How long did each map take to complete?
RS: The timing varied from map to map. In the beginning, I spent a lot of time focusing on Dr. Brownfield’s notebook maps with different ways to convey the map language. Once I had created the overall look and feel, I expanded those ideas into the rest of the maps. Since I was working on a few projects simultaneously, it’s hard to quantify each map into specific hours. Quite a bit of time went into the initial sketching part of the process trying to come up with the overall look behind each map, but once that was fully formed, the execution usually flowed pretty quickly. The four-panel fold-out map of Heller in the middle of the book definitely took the most amount of time to conceptualize and execute because it was incredibly complex—both in content and how it needed to be created. I began with a background landscape resembling a hybrid of robotic innards and a vast futuristic highway system. Once Charles and I agreed upon the overall look and feel, I taped four pages of bristol paper together and created the structural layer of artwork as if it was one giant canvas stretched out to 44˝ wide by 17˝ tall. On separate sheets of bristol, overlaid on a light table, I drew a second layer of connector lines and dots, visually reminiscent of a stellar constellation map. On a third layer, I charted the areas of chaos and after inking, composited each layer together on the computer for the final colorization process. In the end, the reader is seeing this map as a four panel foldout of continuous artwork but it was actually made of 12 panels composited together.

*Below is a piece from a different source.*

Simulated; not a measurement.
{"reaction": "Pt(acac)2 + HF → PtF(acac) + Hacac", "what": "Exchange of acac in bis(acetylacetonato)platinum with HF, in the gas", "ligands": {"acac": "acetylacetonato"}, "about": "Each species is calculated as one uncharged molecule in vacuum, in its lowest form found, whatever its form in a real solid, liquid or vapour. Molecules are chosen to fill series, and some have never been made.", "series": ["Exchange of acac in M(acac)2 with HF, in the gas", "Exchange of acac in Pt(acac)2 with a co-reactant, in the gas"], "method": {"program": "The DFT code, in Gaussian basis sets, with all electrons and scalar relativity (X2C).", "structures": "Shapes, conformers and spins were searched with the learned potential OrbMol-v2. The lowest few of each spin were then relaxed in PBE0-D3(BJ), which also gave the harmonic vibrations. That used x2c-TZVPPall on C and H, and the energies' basis on other atoms.", "energies": "Single points on those structures, each with a search for lower electronic states, in x2c-TZVPPall (quadruple zeta from K on) with added diffuse functions, and with no counterpoise correction. Open shells are unrestricted, and so is a singlet where that lowers it. Each species has the spin that is lowest in ωB97M-V, which is the main method. ωB97M(2) is a double hybrid. Its second-order term can fail badly for a partly filled d shell, above all in the first row.", "CCSD(T)": "On restricted Hartree–Fock orbitals, in x2c-TZVPPall, plus MP2's change on going to x2c-QZVPPall with added diffuse functions. Hf to Hg instead have cc-pwCVTZ-PP and cc-pwCVQZ-PP, with core potentials. The valence is correlated, with any shells just under it, and the rest is frozen. It isn't extrapolated to a complete basis.", "thermal_terms": "An ideal gas at 1 bar, of rigid rotors with PBE0-D3(BJ)'s unscaled harmonic vibrations. The entropy of modes under about 100 cm⁻¹ is damped by Grimme's formula. Only one conformer counts, so entropies and free energies of floppy molecules are rough. All the methods share these terms, and the spin–orbit shift.", "charges_and_bond_orders": "Intrinsic charges and spin populations come from the DFT code's own form of intrinsic atomic orbitals, and bond orders are Wiberg–Mayer indices in similar orbitals.", "spin_orbit_coupling": "Its shift is that of self-consistent two-component PBE0, in a triple-zeta basis with spin–orbit core potentials on heavy atoms. A light degenerate radical has its first-order lowering instead, and a free F, Cl or Br atom has its hydride's shift plus that lowering (an atom's from the DFT code's built-in PBE atom)."}, "check_against_measurements": "This reaction counts as unchecked, as the check had too few cases like it. On 30 measured exchange enthalpies (nearly all the mean, per ligand, of replacing all of a centre's halides, methyls or hydrides with HF or water), ωB97M-V is off by a mean of 5 kJ/mol (11%), and passes the marks that were set beforehand.", "check_of_the_search": "Of 139 random reactions that were searched again, with 2.5 times the effort and other random starts, 0 of 263 species and 2 of 32 saddles came out over 4 kJ/mol lower. The largest fall in a barrier was 41 kJ/mol (13%). The reaction enthalpies moved by a mean of 0.1 kJ/mol (0.04%). That leaves out 1 whose repeat hadn't ended.", "products_less_reactants": {"enthalpy_at_298_K_kJ_per_mol": {"ωB97M-V": 190.7, "PBE0-D3(BJ)": 191.9, "r²SCAN-D4": 192.8, "ωB97M(2)": 209.0, "CCSD(T)": 212.4}, "agreement": "The 5 values agree on its sign. They span 22 kJ/mol, or 11% of ωB97M-V's.", "its_parts_kJ_per_mol": {"ωB97M-V electronic energy": 197.0, "spin–orbit shift": -6.0, "PBE0-D3(BJ) zero-point energy": 3.2, "heating to 298 K": -3.5}, "PBE0-D3(BJ)_entropy_at_298_K_J_per_mol_K": 83, "ωB97M-V_Gibbs_energy_at_1_bar_kJ_per_mol": {"298 K": 166, "500 K": 148, "700 K": 130}, "D3(BJ)_dispersion's_part_of_PBE0's_value_kJ_per_mol": 10.9}, "barrier": {"path": "One step, in the reactant's spin, in which one molecule of the co-reactant binds to the centre, and passes a hydrogen to the leaving ligand's donor atom. No other mechanism was searched, and one may be faster. Any complex of the two reactants isn't calculated here. Where a Lewis acid meets a base such as NH3 or H2O, the barrier from their complex can be higher by 100 kJ/mol or more.", "search": "It's the lowest found in 80 tries with the learned potential OrbMol-v2, refined in PBE0-D3(BJ). Only the potential's own saddle, which lies close by, was followed downhill to both sides.", "check_against_measurements": "This kind of step is unchecked, as the check had no such case. A check on 9 measured activation energies (of β-hydride elimination from alkyls of B, Al and Ga, and of the decay of SiH4, Si2H6 and GeH4) missed its marks, as only 5 gave a saddle in PBE0. With ωB97M-V added for such saddles, 9 of the same cases give one, and ωB97M-V is off by a mean of 10 kJ/mol (6.3%), and most on Si2H6, whose saddle lies under its products. Its changes between like molecules are 83% off, and too few are clear for a verdict.", "notes": ["In enthalpy the saddle lies below the separate products, so parting those takes more than this barrier."], "from_the_separate_reactants_to_the_saddle_without_tunnelling": {"enthalpy_at_298_K_kJ_per_mol": {"ωB97M-V": 99.4, "PBE0-D3(BJ)": 102.9, "r²SCAN-D4": 95.8, "ωB97M(2)": 109.0, "CCSD(T)": 115.9}, "agreement": "The 5 values agree on its sign. They span 20 kJ/mol, or 20% of ωB97M-V's.", "its_parts_kJ_per_mol": {"ωB97M-V electronic energy": 103.2, "spin–orbit shift": -2.6, "PBE0-D3(BJ) zero-point energy": 2.9, "heating to 298 K": -4.0}, "PBE0-D3(BJ)_entropy_at_298_K_J_per_mol_K": -123, "ωB97M-V_Gibbs_energy_at_1_bar_kJ_per_mol": {"298 K": 136, "500 K": 163, "700 K": 189}, "D3(BJ)_dispersion's_part_of_PBE0's_value_kJ_per_mol": -6.0}, "saddle_in_PBE0-D3(BJ)": {"imaginary_wavenumber_cm⁻¹": 228, "breaking": [{"bond": "F–H", "length_Å": 0.985, "order": 0.54}, {"bond": "Pt–O", "length_Å": 2.537, "order": 0.1}], "forming": [{"bond": "O–H", "length_Å": 1.424, "order": 0.24}, {"bond": "Pt–F", "length_Å": 2.379, "order": 0.13}], "moving_hydrogen's_intrinsic_charge_e": 0.44, "centre's_intrinsic_charge_e": 0.9, "atoms_Å": "Pt 0.000 0.000 0.000; C 0.811 -1.372 4.375; C 0.119 -1.124 3.067; O 0.404 -0.025 2.505; C -0.767 -2.098 2.593; C -1.421 -2.192 1.358; C -2.430 -3.288 1.176; O -1.272 -1.486 0.315; H 0.531 -2.319 4.832; H 0.589 -0.552 5.061; H 1.889 -1.358 4.202; H -0.972 -2.911 3.275; H -2.161 -3.885 0.303; H -2.510 -3.929 2.051; H -3.403 -2.837 0.972; C 2.773 2.862 -1.362; C 1.930 1.627 -1.333; O 1.201 1.517 -0.301; C 1.993 0.715 -2.390; C 1.268 -0.468 -2.502; C 1.443 -1.341 -3.705; O 0.427 -0.928 -1.663; H 3.391 2.915 -2.255; H 3.410 2.884 -0.476; H 2.126 3.740 -1.315; H 2.666 0.953 -3.201; H 0.481 -1.460 -4.206; H 1.769 -2.333 -3.388; H 2.166 -0.928 -4.404; F -1.151 1.442 1.501; H -0.585 0.922 2.117"}}, "rates": {"method": "Transition-state theory for this one path, with no tunnelling or recrossing, for a free precursor molecule in 100 Pa of the co-reactant. It's capped where the step or its reverse would outrun the collisions of hard spheres 5 Å across. Where the two bind by over about 90 kJ/mol, most of the precursor can be held as their complex, and reacts more slowly than this. It's the forward rate alone, in the high-pressure limit, so a small molecule at a reactor's pressure can be far slower, and a surface far faster. The rates aren't checked against measurements, and an error of 10 kJ/mol changes one 8-fold at 300 °C. The methods share their entropies, whose error can be tenfold too, and isn't in the spread.", "200 °C": {"log10_of_the_rate_per_s": {"ωB97M-V": -9.9, "PBE0-D3(BJ)": -10.1, "r²SCAN-D4": -10.2, "ωB97M(2)": -11.9, "CCSD(T)": -12.3}, "spread_across_methods_in_powers_of_ten": 2.4, "in_ωB97M-V": {"set_by": "the products' parting", "ΔH_kJ_per_mol": 188, "log10_of_the_prefactor_of_exp(−ΔH/RT)_per_s": 10.9}}, "300 °C": {"log10_of_the_rate_per_s": {"ωB97M-V": -6.3, "PBE0-D3(BJ)": -6.4, "r²SCAN-D4": -6.5, "ωB97M(2)": -7.9, "CCSD(T)": -8.2}, "spread_across_methods_in_powers_of_ten": 2.0, "in_ωB97M-V": {"set_by": "the products' parting", "ΔH_kJ_per_mol": 187, "log10_of_the_prefactor_of_exp(−ΔH/RT)_per_s": 10.8}}, "400 °C": {"log10_of_the_rate_per_s": {"ωB97M-V": -4.3, "PBE0-D3(BJ)": -4.5, "r²SCAN-D4": -4.0, "ωB97M(2)": -5.1, "CCSD(T)": -5.6}, "spread_across_methods_in_powers_of_ten": 1.6, "in_ωB97M-V": {"set_by": "the saddle", "ΔH_kJ_per_mol": 98, "log10_of_the_prefactor_of_exp(−ΔH/RT)_per_s": 3.4}}}, "species": [{"species": "Pt(acac)2", "name": "bis(acetylacetonato)platinum", "formula": "C10H14O4Pt", "spin": "singlet", "spins_tried": ["singlet", "triplet"], "starts_relaxed": {"by the learned potential": 38, "by DFT, until clearly higher": 2}, "in_PBE0-D3(BJ)": {"bonds_to_the_centre": [{"ligand": "acac", "count": 2, "binds": "by 2 of its 2 possible donor atoms", "distances_Å": {"Pt–O": [1.976, 1.976]}, "sum_of_those_bonds'_orders": 0.88, "ligand's_intrinsic_charge_e": -0.42}], "angles_degrees": {"O–Pt–O": [85, 95, 180]}, "centre's_charge_e": {"intrinsic": 0.84, "Bader": 1.01}, "dipole_moment_D": 0.0, "highest_filled_level_eV": -5.95, "orbital_gap_eV": 4.65, "zero_point_energy_kJ_per_mol": 598.5, "entropy_at_298_K_J_per_mol_K": 539, "strongest_harmonic_infrared_bands_[cm⁻¹,km/mol]": [[1452, 274], [1473, 132], [1506, 170], [1577, 705], [1628, 878]], "atoms_Å": "Pt 0.000 0.000 0.000; C -0.214 0.024 4.223; C -0.473 -0.385 2.806; O 0.149 0.310 1.945; C -1.340 -1.446 2.542; C -1.684 -1.940 1.283; C -2.637 -3.090 1.175; O -1.265 -1.509 0.165; H -0.735 -0.611 4.935; H -0.530 1.060 4.361; H 0.859 -0.014 4.418; H -1.788 -1.933 3.396; H -2.153 -3.910 0.641; H -2.971 -3.440 2.149; H -3.502 -2.786 0.583; C 2.635 3.092 -1.175; C 1.687 1.937 -1.282; O 1.265 1.509 -0.165; C 1.348 1.439 -2.541; C 0.480 0.378 -2.805; C 0.225 -0.034 -4.221; O -0.148 -0.313 -1.945; H 3.001 3.415 -2.147; H 3.478 2.808 -0.544; H 2.130 3.926 -0.683; H 1.802 1.921 -3.394; H -0.844 0.039 -4.430; H 0.508 -1.080 -4.348; H 0.775 0.578 -4.932"}}, {"species": "HF", "name": "hydrogen fluoride", "formula": "HF", "smiles": "F", "spin": "singlet"}, {"species": "PtF(acac)", "name": "(acetylacetonato)fluoroplatinum", "formula": "C5H7FO2Pt", "spin": "singlet", "spins_tried": ["singlet", "triplet"], "starts_relaxed": {"by the learned potential": 50, "by DFT, until clearly higher": 2}, "in_PBE0-D3(BJ)": {"bonds_to_the_centre": [{"ligand": "F", "count": 1, "distances_Å": {"Pt–F": 1.914}, "bond_order": 0.51, "relaxed_force_constant_N_per_m": 374, "ligand's_intrinsic_charge_e": -0.64}, {"ligand": "acac", "count": 1, "binds": "by 2 of its 2 possible donor atoms", "distances_Å": {"Pt–O": [1.918, 1.969]}, "sum_of_those_bonds'_orders": 1.14, "ligand's_intrinsic_charge_e": -0.27}], "angles_degrees": {"F–Pt–O": [94, 171], "O–Pt–O": [95]}, "centre's_charge_e": {"intrinsic": 0.91, "Bader": 1.01}, "dipole_moment_D": 6.6, "highest_filled_level_eV": -6.69, "orbital_gap_eV": 3.8, "zero_point_energy_kJ_per_mol": 303.7, "entropy_at_298_K_J_per_mol_K": 429, "strongest_harmonic_infrared_bands_[cm⁻¹,km/mol]": [[606, 135], [1446, 128], [1470, 52], [1570, 371], [1627, 232]], "atoms_Å": "Pt 0.000 0.000 0.000; F -0.786 1.229 1.238; C -3.215 -1.722 -2.002; C -1.791 -1.456 -1.632; O -1.688 -0.578 -0.704; C -0.761 -2.128 -2.269; C 0.606 -1.962 -2.012; C 1.615 -2.754 -2.779; O 1.088 -1.167 -1.154; H -3.292 -2.477 -2.781; H -3.764 -2.049 -1.118; H -3.677 -0.795 -2.346; H -1.039 -2.840 -3.031; H 2.235 -3.321 -2.083; H 2.274 -2.070 -3.317; H 1.148 -3.435 -3.486"}}, {"species": "Hacac", "name": "acetylacetone (enol)", "formula": "C5H8O2", "smiles": "CC(=O)/C=C(/C)O", "spin": "singlet"}], "run_times": ["search over shapes, conformers and spins, with the learned potential OrbMol-v2, 4 runs (2 to 29 atoms): 10 to 203 s each on 4 vCPUs (AMD EPYC).", "PBE0-D3(BJ) relaxations and vibrations, in the DFT code (29 atoms): 356 s on 16 vCPUs (AMD EPYC).", "single points in four functionals, with PBE0's charges and bond orders, in the DFT code, 2 runs (29 to 31 atoms): 172 to 555 s each on 16 vCPUs (AMD EPYC, Intel Xeon).", "PBE0-D3(BJ) relaxations and vibrations, in the DFT code, 2 runs (2 to 15 atoms): 4 to 47 s each on 4 vCPUs (AMD EPYC).", "single points in four functionals, with PBE0's charges and bond orders, in the DFT code, 2 runs (2 to 15 atoms): 9 to 66 s each on 4 vCPUs (AMD EPYC).", "PBE0-D3(BJ) relaxations and vibrations, in the DFT code (16 atoms): 400 s on 8 vCPUs (AMD EPYC).", "single points in four functionals, with PBE0's charges and bond orders, in the DFT code (16 atoms): 610 s on 8 vCPUs (AMD EPYC).", "PBE0 single points without and with spin–orbit coupling, in the DFT code, 2 runs (29 to 31 atoms): 17 to 57 s each on 16 vCPUs (AMD EPYC, Intel Xeon).", "CCSD(T) in a triple-zeta basis, and MP2 in a quadruple-zeta one, in the DFT code (29 atoms): 78 s on one H200.", "PBE0 single points without and with spin–orbit coupling, in the DFT code, 2 runs (2 to 15 atoms): 3 to 7 s each on 4 vCPUs (AMD EPYC).", "CCSD(T) in a triple-zeta basis, and MP2 in a quadruple-zeta one, in the DFT code (2 atoms): 3 s on 4 vCPUs (AMD EPYC).", "PBE0 single points without and with spin–orbit coupling, in the DFT code (16 atoms): 28 s on 8 vCPUs (AMD EPYC).", "CCSD(T) in a triple-zeta basis, and MP2 in a quadruple-zeta one, in the DFT code (16 atoms): 393 s on 32 vCPUs (AMD EPYC).", "CCSD(T) in a triple-zeta basis, and MP2 in a quadruple-zeta one, in the DFT code (15 atoms): 54 s on 16 vCPUs (AMD EPYC).", "search for the saddle point, with the learned potential OrbMol-v2, 2 runs (31 atoms): 949 to 1,195 s each on 4 vCPUs (AMD EPYC).", "PBE0-D3(BJ) saddle search and vibrations, in the DFT code (31 atoms): 473 s on 16 vCPUs (AMD EPYC).", "CCSD(T) in a triple-zeta basis, and MP2 in a quadruple-zeta one, in the DFT code (31 atoms): 184 s on one H100."]}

Are you working on anything else at the moment?
RS: I’m always working on multiple projects with more of a focus on one, which usually means it has a hard deadline. At the moment I’m working on some commissioned illustration work for a New York design firm, writing and illustrating a short story, continuing to work with Bryan Abrams on our epic graphic project and hopefully talking with Charles about our next amazing collaboration.